▶ INSTRUCTIONS FOR THE TASK:
Give again, unchanged, the line that contains "Crystal; Symmetry; Theory;" together with every line that follows it until the entries end.

▶ DATASET CONTENT:
First-principles data

When an In-on-Pd substitution in BaPdGa6 in P4/mmm, No. 123 (1 out of 4) is calculated with DFT-HSE06, the electronic DOS in a window of about ±0.4 eV centered on the Fermi energy is 0.257 states/eV per atom. We ran DFT-r2SCAN on a neutral missing Cu atom in TiNi4Cu in F-43m, No. 216 (24-atom supercell) and found that its electronic DOS in a window of about ±0.4 eV centered on the Fermi energy is 0.753 states/eV per atom. We ran r2SCAN+SOC on TiMo3Al12 in Cm, No. 8 (remark: doubtful: the average over energy may be far from the value at the Fermi level itself, and can even change the other way) and found that its electronic DOS in a window of about ±0.4 eV centered on the Fermi energy is 0.361 states/eV per atom. We ran r2SCAN+rVV10 on a neutral missing Zr atom (7-fold site) in Zr5Pb3Sb in P6_3/mcm, No. 193 (36-atom supercell) and found that its electronic DOS in a window of about ±0.4 eV centered on the Fermi energy is 0.551 states/eV per atom. We ran BEEF-vdW on an Au-on-Rh substitution (site 1 of 3) in IrRh5Pt4 in P4/mmm, No. 123 (dopant: Au, 5%) and found that its electronic DOS in a window of about ±0.4 eV centered on the Fermi energy is 1.597 states/eV per atom. We ran r2SCAN+rVV10 on Co4B3 in C2/c and found that its electronic DOS in a window of about ±0.4 eV centered on the Fermi energy is 0.640 states/eV per atom, its DOS spin polarization near E_F is -43.71 % and its maximum local spin moment is 1.133 μ_B. We ran HSEsol on Sr2Bi3 in C2/m, No. 12 and found that its electronic DOS in a window of about ±0.4 eV centered on the Fermi energy is 0.337 states/eV per atom. When a neutral Ga-on-Mo antisite in Hf2MoGa5 in I4/mmm (32-atom cell) is calculated with DFT-PBEsol, the electronic DOS in a window of about ±0.4 eV centered on the Fermi energy is 0.409 states/eV per atom. When a neutral missing Sr atom (next to 6 Pd and 2 Si) in Sr3Pd3Si in P-1, No. 2 (28-atom supercell) is calculated with HSEsol, the electronic DOS in a window of about ±0.4 eV centered on the Fermi energy is 0.353 states/eV per atom. When an Ag-on-Au substitution (next to 1 Au, 4 Bi, 4 Cu and 1 Sn) in Au2Cu2SnBi in I4mm, No. 107 (1 out of 10) is calculated with GAM, the electronic DOS in a window of about ±0.4 eV centered on the Fermi energy is 0.343 states/eV per atom. When a neutral missing Zn atom in Y2ZnAl in Amm2, No. 38 (24-atom supercell) is calculated with DFT-r2SCAN, the electronic DOS in a window of about ±0.4 eV centered on the Fermi energy is 0.955 states/eV per atom. When Pb substituting for Al (next to 12 Ag) in Ag7Al3 in P-1 (1 in 9) is calculated with DFT-HSE06, the electronic DOS in a window of about ±0.4 eV centered on the Fermi energy is 0.236 states/eV per atom.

Calculated properties

With a calculation of effective masses (r2SCAN on HSE06+D3's structure, without spin-orbit coupling), we obtain for orthorhombic tin(II) sulfide (SnS) in Pnma, orthorhombic a splitting between the spin-up and spin-down valence band maxima of 0.00 eV. With r²SCAN, we obtain for monoclinic LuMgF₅ in C2/c, monoclinic a heat of formation of -4.1 eV per atom. With r2SCAN+D4, we obtain for orthorhombic YTeBr in Pmmn, orthorhombic a lowest zone-center optical phonon frequency of 50 cm⁻¹ and a highest optical phonon frequency for q → 0 including the nonanalytic term of 219 cm⁻¹. With r²SCAN, we obtain for triclinic KWB₃O₈ in P1, triclinic a density of 3.62 g/cc, an energy relative to the most stable decomposition products of 75 meV atom⁻¹ and a cohesive energy per atom of 6.29 eV per atom.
GGA-PBEsol gives In2AlGaAs2Sb2 (space group Pm) a lowest optical phonon at the zone centre (negative if imaginary) of 40.64 cm⁻¹. GGA-PBEsol gives InCu2SiS4 (space group #121) a density of states within about 0.2 eV of the Fermi level of 0.241 states/eV per atom. PET-OMAD-S (machine-learned potential) gives AgAl4 (space group R-3m) (remark: without LO-TO splitting) a highest zone-center phonon of 322 cm-1. TM gives AlSb (space group P63/mmc) a calculated band gap of 0.00 eV. In the lab, AlSb (phase not stated) shows a band gap of 1.6 eV (indirect, conduction minimum near X). rigid-ion Morse (force field) predicts that TiGeSi2O8 (space group Immm) has an elastic Debye temperature of 851.7 K. r2SCAN meta-GGA predicts that BaSr2CaS4 (space group #10) has a static dielectric constant of 12.7. r2SCAN meta-GGA gives Bi2TeO6 (space group #68) (remark: without LO-TO splitting) a highest zone-center phonon of 770 cm-1. AM05 predicts that Mn2FeCoHfZrSi4 (space group #3) (remark: doubtful: it includes the strain energy of another functional's geometry) has a formation energy of -0.68 eV/atom. GGA-PBEsol predicts that ordered In1.5Al0.5S3 (space group #146) has a hole mass (harmonic mean over directions) of 0.670 m_e. HSE06+D3(BJ) gives Cr2CP2 (space group #12) (cell parameters taken from V2CP2) (remark: without LO-TO splitting) a highest zone-center phonon of 679 cm-1. r2SCAN meta-GGA gives Cd7S3SeTe3 (space group #160) a calculated smallest direct gap of 0.337 eV. r2SCAN meta-GGA predicts that Cu2HgSnSe3Te (space group Cm) has a volume of 26.0 Å³/atom.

Computed values

Crystal; Symmetry; Theory; Mean distance from Ga to its 4 nearest neighbours [Å]; Mean distance from Al to its 4 nearest neighbours [Å]
In4Al3GaN8; Pm, No. 6; DFT (PBE); 2.030; 1.952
With LDA, we obtain for Fe<sub>6</sub>AlGaB (P-6) (remark: doubtful: it includes the strain energy of another functional's geometry) a formation energy referenced to the P-62m phases of Fe<sub>6</sub>Al<sub>2</sub>B and Fe<sub>6</sub>Ga<sub>2</sub>B of 0.300 meV atom⁻¹.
{"compound": "bare Mo(110) surface", "system": "etch step SF6(g) → 4 F (each on 3 Mo) + SF2 (on 2 Mo) (SF6 breaking its S-F bond), 1.12 nm^2 surface supercell", "method": "r2SCAN+rVV10", "interatomic F-S distance in the activated complex (bond cleaved by the reaction) [Å]": 1.66, "lower bound for the TS imaginary mode (magnitude) [cm-1]": 240}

Formula & Symmetry & Case & Functional & Driving force to decompose in water at pH 12.5 and 1.23 V [eV per atom] & Share of its atoms other than O and H that dissolve or leave as gas at pH 12.5 and 1.23 V [%] & Volume of the solids with oxygen that it turns into at pH 12.5 and 1.23 V, over its own \\
\hline
CuMn$_{2}$O$_{5}$(OH) & Pmn2$_{1}$, no. 31 & pH: 12.5 & a Pourbaix diagram (r²SCAN+rVV10, with tabulated energies of ions and oxides) & 0.03 & 0.0 & 0.9 \\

▶ RESULT FOR THIS TASK:
Crystal; Symmetry; Theory; Mean distance from Ga to its 4 nearest neighbours [Å]; Mean distance from Al to its 4 nearest neighbours [Å]
In4Al3GaN8; Pm, No. 6; DFT (PBE); 2.030; 1.952
With LDA, we obtain for Fe<sub>6</sub>AlGaB (P-6) (remark: doubtful: it includes the strain energy of another functional's geometry) a formation energy referenced to the P-62m phases of Fe<sub>6</sub>Al<sub>2</sub>B and Fe<sub>6</sub>Ga<sub>2</sub>B of 0.300 meV atom⁻¹.
{"compound": "bare Mo(110) surface", "system": "etch step SF6(g) → 4 F (each on 3 Mo) + SF2 (on 2 Mo) (SF6 breaking its S-F bond), 1.12 nm^2 surface supercell", "method": "r2SCAN+rVV10", "interatomic F-S distance in the activated complex (bond cleaved by the reaction) [Å]": 1.66, "lower bound for the TS imaginary mode (magnitude) [cm-1]": 240}

Formula & Symmetry & Case & Functional & Driving force to decompose in water at pH 12.5 and 1.23 V [eV per atom] & Share of its atoms other than O and H that dissolve or leave as gas at pH 12.5 and 1.23 V [%] & Volume of the solids with oxygen that it turns into at pH 12.5 and 1.23 V, over its own \\
\hline
CuMn$_{2}$O$_{5}$(OH) & Pmn2$_{1}$, no. 31 & pH: 12.5 & a Pourbaix diagram (r²SCAN+rVV10, with tabulated energies of ions and oxides) & 0.03 & 0.0 & 0.9 \\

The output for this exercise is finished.